Task ▸
Starting with the line that contains "In ScNbTe2, every" and ending with the final line of the data below, print those lines exactly and nothing else.

Collected material ▸

Relaxed structures: ScNbTe2

In ScNbTe2, every Sc atom was replaced by Ga or Bi. Each began in the structure of ScNbTe2, and the atoms and the lattice relaxed within its symmetry.

GaNbTe2 (P-3m1), held on the lattice of ScNbTe2, relaxed in PBE (GPAW):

Expected answer ▸
In ScNbTe2, every Sc atom was replaced by Ga or Bi. Each began in the structure of ScNbTe2, and the atoms and the lattice relaxed within its symmetry.

GaNbTe2 (P-3m1), held on the lattice of ScNbTe2, relaxed in PBE (GPAW):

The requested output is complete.